18 SEP 2015
The Small Business, Enterprise and Employment Act - Company Law Aspects
The Small Business, Enterprise and Employment Act ('SBEEA') received the Royal Assent on 26 March 2015. This article looks at what is covered in the legislation for company law. Despite the reference to 'small' in its name, most businesses will experience changes to their procedures as a result. The measures are intended to increase trust in British business or to simplify filing requirements. In the initial Discussion Paper1 Dr Vince Cable MP referred to:
'a range of proposals to enhance the transparency of UK company ownership and increase trust in UK business. The proposals will help prevent illegal activity such as money laundering and tax evasion. They will give investors and others the tools to hold companies to account. They will provide businesses, investors, employees and consumers with confidence that companies are acting fairly - and that those who deliberately or recklessly break the rules will be punished.'
He added that in line with the Prime Minister, David Cameron's, commitment made at the earlier G8 summit2 the proposals would 'shine a light on who owns what' in British companies.3 'Who owns what' has become the register of people with significant control (over a company) (the 'PSC register'). BIS has maintained an open and productive dialogue with those working in this area. In that connection, the writer has represented the views of the Company Law Committee of the Law Society (England and Wales).4
Company Law Provisions in the SBEEA
The legislation covers more than the PSC register and more than company law matters. Implementation of the provisions is staggered with the most onerous being implemented in the later stages. The company law provisions (and their anticipated implementation dates) are:
Part 7 (Companies: Transparency)
- The introduction of the PSC register. The timetable for this is April 2016 for companies to keep this register. Companies will then need to file the relevant information at Companies House from 30 June 2016.
- The prohibition of bearer shares (referred to as share warrants to bearer). This has already come into force on 26 May 2015. It has been anticipated for some time as their use in many overseas jurisdictions has either been prohibited or subject to restrictions. Any existing share warrants to bearer will need to be surrendered within 9 months.

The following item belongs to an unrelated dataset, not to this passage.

r2SCAN gives the H_i defect in ScPd2Ga in Fm-3m a binding energy of one added H atom of -0.35 eV, a volume that one added H atom takes up of 4.7 Å³ and a change of the cell's net moment with one H atom added of 0.00 μB. r2SCAN gives interstitial H in Ti4AlC3 in P63/mmc a binding energy of one added H atom of 0.22 eV, a volume that one added H atom takes up of 1.5 Å³ and a change of the cell's net moment with one H atom added of 0.00 μB. PBEsol predicts that the H_i defect in iridium(VI) oxide in R-3c has a binding energy of one added H atom of 1.76 eV, a volume that one added H atom takes up of 1.8 Å³ and a change of the cell's net moment with one H atom added of 0.00 μB. r2SCAN gives the H_i defect in BaGdO2 in R-3m a binding energy of one added H atom of 0.26 eV, a volume that one added H atom takes up of 6.2 Å³ and a change of the cell's net moment with one H atom added of 0.26 μB. r2SCAN predicts that interstitial H in Fe3AlSi2 in P4/mmm has a binding energy of one added H atom of -0.44 eV, a volume that one added H atom takes up of 2.4 Å³ and a change of the cell's net moment with one H atom added of 0.00 μB. r2SCAN gives the H_i defect in Cu7Ge in Fm-3m a binding energy of one added H atom of -0.49 eV, a volume that one added H atom takes up of 3.2 Å³ and a change of the cell's net moment with one H atom added of 0.00 μB. r2SCAN predicts that the H_i defect in Zr2BN in Cmcm has a binding energy of one added H atom of -0.19 eV, a volume that one added H atom takes up of 1.9 Å³ and a change of the cell's net moment with one H atom added of 0.00 μB. r2SCAN predicts that the H_i defect in NbAsTe in Immm has a binding energy of one added H atom of -1.05 eV, a volume that one added H atom takes up of 11.1 Å³ and a change of the cell's net moment with one H atom added of 0.00 μB. r2SCAN predicts that the H_i defect in α-MgPd3 has a binding energy of one added H atom of 0.39 eV, a volume that one added H atom takes up of 2.7 Å³ and a change of the cell's net moment with one H atom added of 0.00 μB. PBEsol predicts that the H_i defect in ErCoGa in Pnma (remark: 4f moments left out) has a binding energy of one added H atom of 0.47 eV, a volume that one added H atom takes up of 2.0 Å³ and a change of the cell's net moment with one H atom added of 0.00 μB. r2SCAN+rVV10 predicts that interstitial H in TlTb5Te4 in I4/m (remark: 4f moments left out) has a binding energy of one added H atom of -0.18 eV, a volume that one added H atom takes up of 2.7 Å³ and a change of the cell's net moment with one H atom added of 0.00 μB. r2SCAN predicts that the H_i defect in ZrNi4Zn in F-43m has a binding energy of one added H atom of -0.37 eV, a volume that one added H atom takes up of 3.9 Å³ and a change of the cell's net moment with one H atom added of 0.00 μB. r2SCAN gives the H_i defect in TbPdIn in P-62m (remark: 4f moments left out) a binding energy of one added H atom of 0.41 eV, a volume that one added H atom takes up of 3.7 Å³ and a change of the cell's net moment with one H atom added of 0.00 μB. r2SCAN gives interstitial H in La3PbSn6 in Cmmm a binding energy of one added H atom of -0.26 eV, a volume that one added H atom takes up of 1.4 Å³ and a change of the cell's net moment with one H atom added of 0.00 μB. r2SCAN predicts that the H_i defect in Pd9Si2 in Pnma has a binding energy of one added H atom of 0.07 eV, a volume that one added H atom takes up of 2.7 Å³ and a change of the cell's net moment with one H atom added of 0.00 μB. r2SCAN predicts that the H_i defect in Ag13Ga5 in Pm has a binding energy of one added H atom of -0.73 eV, a volume that one added H atom takes up of 3.3 Å³ and a change of the cell's net moment with one H atom added of 0.00 μB. r2SCAN predicts that the H_i defect in IrGe4 in P3121 has a binding energy of one added H atom of -0.58 eV, a volume that one added H atom takes up of 5.3 Å³ and a change of the cell's net moment with one H atom added of 0.00 μB. r2SCAN predicts that the H_i defect in BaMg2 in P63/mmc (remark: in a cell of 12 atoms) has a binding energy of one added H atom of 0.38 eV and a volume that one added H atom takes up of 1.6 Å³. r2SCAN predicts that interstitial H in Tb2Ni2Zn in Immm (remark: 4f moments left out) has a binding energy of one added H atom of 0.35 eV, a volume that one added H atom takes up of 3.3 Å³ and a change of the cell's net moment with one H atom added of 0.00 μB. PBEsol predicts that the H_i defect in Ta3AlC in Cmcm has a binding energy of one added H atom of 0.30 eV, a volume that one added H atom takes up of 1.4 Å³ and a change of the cell's net moment with one H atom added of 0.00 μB. r2SCAN gives the H_i defect in Ca3Pd3Al in Cmcm a binding energy of one added H atom of 0.43 eV, a volume that one added H atom takes up of 3.6 Å³ and a change of the cell's net moment with one H atom added of 0.00 μB. r2SCAN predicts that the H_i defect in YNiGa5 in P4/mmm has a binding energy of one added H atom of -0.61 eV, a volume that one added H atom takes up of 4.4 Å³ and a change of the cell's net moment with one H atom added of 0.00 μB. r2SCAN predicts that the H_i defect in Sr4Pd5Zn3 in P-6m2 has a binding energy of one added H atom of 0.12 eV, a volume that one added H atom takes up of 2.7 Å³ and a change of the cell's net moment with one H atom added of 0.00 μB. r2SCAN+rVV10 predicts that interstitial H in Ge13Sb13Te32 in P1 has a binding energy of one added H atom of -0.40 eV, a volume that one added H atom takes up of 5.9 Å³ and a change of the cell's net moment with one H atom added of 0.00 μB.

- Prohibition on the use of corporate directors. By their nature the use of corporate directors means that it is not clear who are the individuals/natural persons managing a company. The government has consulted on areas where corporate directors may be allowed to continue. This will come into effect in October 2016. Any company with an existing corporate director will need to take action either to explain how they meet the conditions for an exception or give notice to the Registrar at the corporate director has ceased to act.5
1 Discussion Paper on Transparency and Trust in 2013 – see https://www.gov.uk/government/uploads/system/uplo... This consultation ran from July 2013 to September 2013.
3As referred to in the Discussion paper.
4The writer represented the Law Society giving evidence to the Parliamentary Public Bill Committee on 14 October 2014, please see www.publications.parliament.uk/pa/cm201415/cmpubl...
5For example, in relation to OEIC UCITS fund structures the Financial Conduct Authority requires the use of corporate directors. In addition, corporate directors can be very useful in logistic terms. By their nature they can easily allow for changes in personnel or accommodate problems of signing and executing documents/contracts without the reliance on a particular individual being available at a particular location.